(205b) From Clusters to Single Atoms: Site Requirements for Carbon Monoxide Oxidation on Transition Metal and Metal Oxide Catalysts | AIChE

(205b) From Clusters to Single Atoms: Site Requirements for Carbon Monoxide Oxidation on Transition Metal and Metal Oxide Catalysts

Authors 

Chin, Y. H. - Presenter, University of Toronto
Lu, Z., University of Toronto
Lachkov, P., University of Toronto
Kropp, T., University of Wisconsin-Madison
Mavrikakis, M., University of Wisconsin-Madison
CO oxidation is a simple reaction that occurs effectively on transition metal and metal oxide with practical significance for exhaust emission control in both the stationary and mobile sources.
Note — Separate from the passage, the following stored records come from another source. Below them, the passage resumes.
Formula; Symmetry; Case; Functional; Result
Mg4CdO5; C2/m; on the lattice of Mg4ZnO5; DFT-HSE06; theoretical direct band gap 5.485 eV
MnNi4; I4/m; -; DFT-r2SCAN; theoretical E_gap 0.0 eV
Cu2TlInSe4; I-4; -; DFT-PBEsol; "crystallographic density Dx 6.417 g/cc; average nearest-neighbor distance 2.458 Å; lattice constant a 5.804 Å; c 11.71 Å; mean interatomic distance between indium and its 4 nearest neighbouring atoms 2.625 Å; mean interatomic distance between thallium and its 4 nearest neighbouring atoms 2.705 Å"
MgGeN2 (magnesium germanium nitride); I-42d; -; WC; hole conductivity effective mass (directional harmonic mean) 0.544 m₀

Computed values

crystal & case & functional & remark & atomic layer deposition window, upper temperature (scanned 50–400 °C) [°C] \\
\hline
Rh thermal ALD on Rh(111) with Rh(Me-amd)(CO)$_{2}$ precursor and CH$_{3}$OH co-reactant & doses: 10 Pa for 2 s then 100 Pa for 10 s, with 5 s purges, Me-amd: N,N'-dimethylacetamidinate & a mean-field microkinetic model on RPBE//rev-vdW-DF2 (worse than guessing on published processes) & this model missed its lab check; the model has no sink for the precursor's carbon, so any that stays limits growth; no sign that the precursor is stable; near this end, growth that counts as self-limited may still rise with the dose & 225 \\
two-step (AB) thermal ALD of Ru on single-crystal Ru(0001), A = RuF5, B = N2H4 & doses: 10 Pa for 2 s then 100 Pa for 10 s, with 5 s purges & a mean-field microkinetic model on r2SCAN+rVV10//rev-vdW-DF2 (worse than guessing on published processes) & this model missed its lab check; the window has gaps & 400 \\
Ir thermal ALD on Ir(111) with Ir(Me-amd)(CO)$_{2}$ precursor and N$_{2}$O co-reactant & doses: 10 Pa for 2 s then 100 Pa for 10 s, with 5 s purges, Me-amd: N,N'-dimethylacetamidinate & a mean-field microkinetic model on r2SCAN+rVV10//rev-vdW-DF2 (worse than guessing on published processes) & this model missed its lab check; the model has no sink for the precursor's carbon, so any that stays limits growth; no sign that the precursor is stable & 350 \\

This reaction, however, may occur via multiple pathways and involve various reactive oxygen species, depending on the active site structures, the binding of adsorbates, and the presence of other species (e.g., H2O), the latter may act as a co-catalyst. Here, we probe the mechanistic requirements for CO oxidation on the variety of metal (Group VIII and Ib) and metal oxide clusters (Group VIIb) and provide a generalized mechanistic picture that describes this reaction on crowded metal cluster surfaces covered with chemisorbed CO, crowded metal surfaces covered with chemisorbed oxygen adatoms, to single atom active centers. We capture these effects of coverages on the catalytic pathways and their kinetic manifestation and connect them to changes in the catalytic relevance of the elementary step. On Group VIII metal particles with a larger difference between the heat of CO relative to that of oxygen adsorption (e.g., Pt), CO adsorbs significantly more strongly than oxygen adatoms, occupying sites and thus retarding the overall reaction rates. Switching from Group VIII metal to one that has a lower heat of adsorption difference in CO to O adsorption such as Ag leads to a change in the most abundant surface intermediates from CO* to O* and thus to a transition in the rate dependence. On such surfaces, the relative coverages of O*-to-CO* are set by the operating [O2]-to-[CO]2 ratio. The coverage effects are eliminated, when metal-metal coordination decreases to zero for isolated, single atoms. On these single atom sites, the lattice cations and anions on the oxides involve in CO oxidation catalysis. Irrespective of the identity of the active site structures found on particles or single atoms, the identity of the kinetically relevant step remains the same. This step involves the kinetically relevant reactions between adsorbed molecular O2* and CO*. Described within this talk is the method to alter the site environment and its effects on CO oxidation kinetics.